A year earlier, Thomas R. Hoerr was also homing in on the challenge of lackluster meetings with a simple litmus test: Imagine if your faculty meetings were voluntary. If teachers’ response to that prospect is “thanks, but no thanks,” you’ve got a problem on your hands. Turning those meetings into something more than time-wasters starts with unlearning five persistent myths, the school leader wrote in his 2009 opinion essay.

Earlier this year, Opinion contributors Peter DeWitt and Michael Nelson offered some additional tips in “Are Your Staff Meetings Unfocused and Disjointed? Try These 5 Strategies. Before listing out those five strategies, however, they echoed a similar warning by reminding readers that the goal of meetings should be learning together, rather than a forum for leaders to talk at their staff. “Staff meetings are an opportunity for leaders and teachers to work as a collective,” they write, “as opposed to what really happens, which is two different groups sharing a space together.”

That fundamental insight about what separates a productive meeting from a wasteful one wasn’t unfamiliar ground for DeWitt, who has been on the efficient-staff-meetings beat for years now. A consistent through line of the former principal’s advice has been a call to rethink the top-down model of staff meetings. Just like a flipped classroom, as he first explained in 2012, a flipped faculty meeting can allow principals to deliver important content knowledge before the meeting, freeing up in-person time for discussion and collaboration.

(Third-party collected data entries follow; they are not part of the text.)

Simulation summary

Crystal & Space group & Functional & Remark & Result & experiment \\
\hline
RbInIBr & P4/mmm, No. 123 & r2SCAN+rVV10 & - & hole mass (in the ab plane) 0.56 m_e; hole mass (along c) 0.19 m_e & - \\
Ag3AuSe2 & R32 & r2SCAN + SOC & - & r2SCAN gap with the coupling 0.11 eV & Ag3AuSe2 (I4132): band gap = 0.9 eV (powder, diffuse reflectance) \\
NiPdCu & I4mm, No. 107 & r2SCAN + SOC & - & orbital moments (spins along [0 2 −3], Ni) 0.068 μB; orbital moments (spins along [0 2 −3], Pd) 0.018 μB; orbital moments (spins along [0 1 0.04], Ni) 0.069 μB; orbital moments (spins along [0 1 0.04], Pd) 0.015 μB & - \\
Y2CuAu3Al4 & P-4m2 & r2SCAN & metallic, and in good metals electrons carry most of the heat & bulk over shear modulus 2.93; longitudinal sound speed 4.42 km/s; transverse sound speed 2.14 km/s; mean sound speed 2.41 km/s; Debye temperature 269 K; minimum lattice thermal conductivity 0.68 W/(m K) & - \\
PbZrV2O8 & P-3m1, No. 164 & r2SCAN & - & mean Bader charge (Pb) 1.56 e; mean Bader charge (Zr) 2.75 e; mean Bader charge (V) 2.28 e; mean Bader charge (O) -1.11 e & - \\
Chevrel phase HoMo6S8 & - & r2SCAN & - & permittivity at 633 nm (ε1) 22; permittivity at 633 nm (ε2) 13 & - \\
C5H15Cl2NPW & P-1, No. 2 & r2SCAN+rVV10 & - & electron effective mass 5.80 m_e & - \\
C12H18O4 & Cc, No. 9 & r2SCAN + SOC & - & valence spin splitting 0.00 meV; conduction spin splitting 0.00 meV & - \\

Want to know more on what that might look like in practice? DeWitt has you covered:

  • 3 Reasons Why Faculty Meetings Are a Waste of Time
  • Disconnected School Leadership: 3 Areas of Concern
  • 5 Reasons You Should Flip Your Leadership
  • Should Teachers Have a Voice in Faculty Meetings?
  • A Few Ideas for Flipped Faculty Meetings
  • How Reciprocal Teaching Can Transform Your Remote Faculty Meeting
  • What Will Be Your Faculty Focus?
  • Have You Flipped Your Faculty Meeting Yet?
  • 4 Obstacles to Consider When Flipping Leadership

In addition to the frequency and structure of meetings, Edweek Opinion contributors have also eyed behavioral shifts that can make meetings more collaborative.

One Colorado high school administrator has touted her school’s introduction of restorative practices to meeting time, starting with a 15-minute talking circle before each Monday administrative-team meeting.

Despite the busy schedules of everyone involved, those “soft-skill conversations” are well worth the time, Sonja Gedde explained in a February opinion essay. The talking circles both allow leaders to model the type of restorative practices they expect from teachers in the classroom, as well as bring them closer together as a team.

“For approximately 15 minutes each week,” Gedde explained, “we create a foundation of transparency and trust that informs our interpersonal interaction as teammates and permeates our leadership identities. Our talking circle establishes a tone of calm and intentional listening, allowing us to know one another as people first.”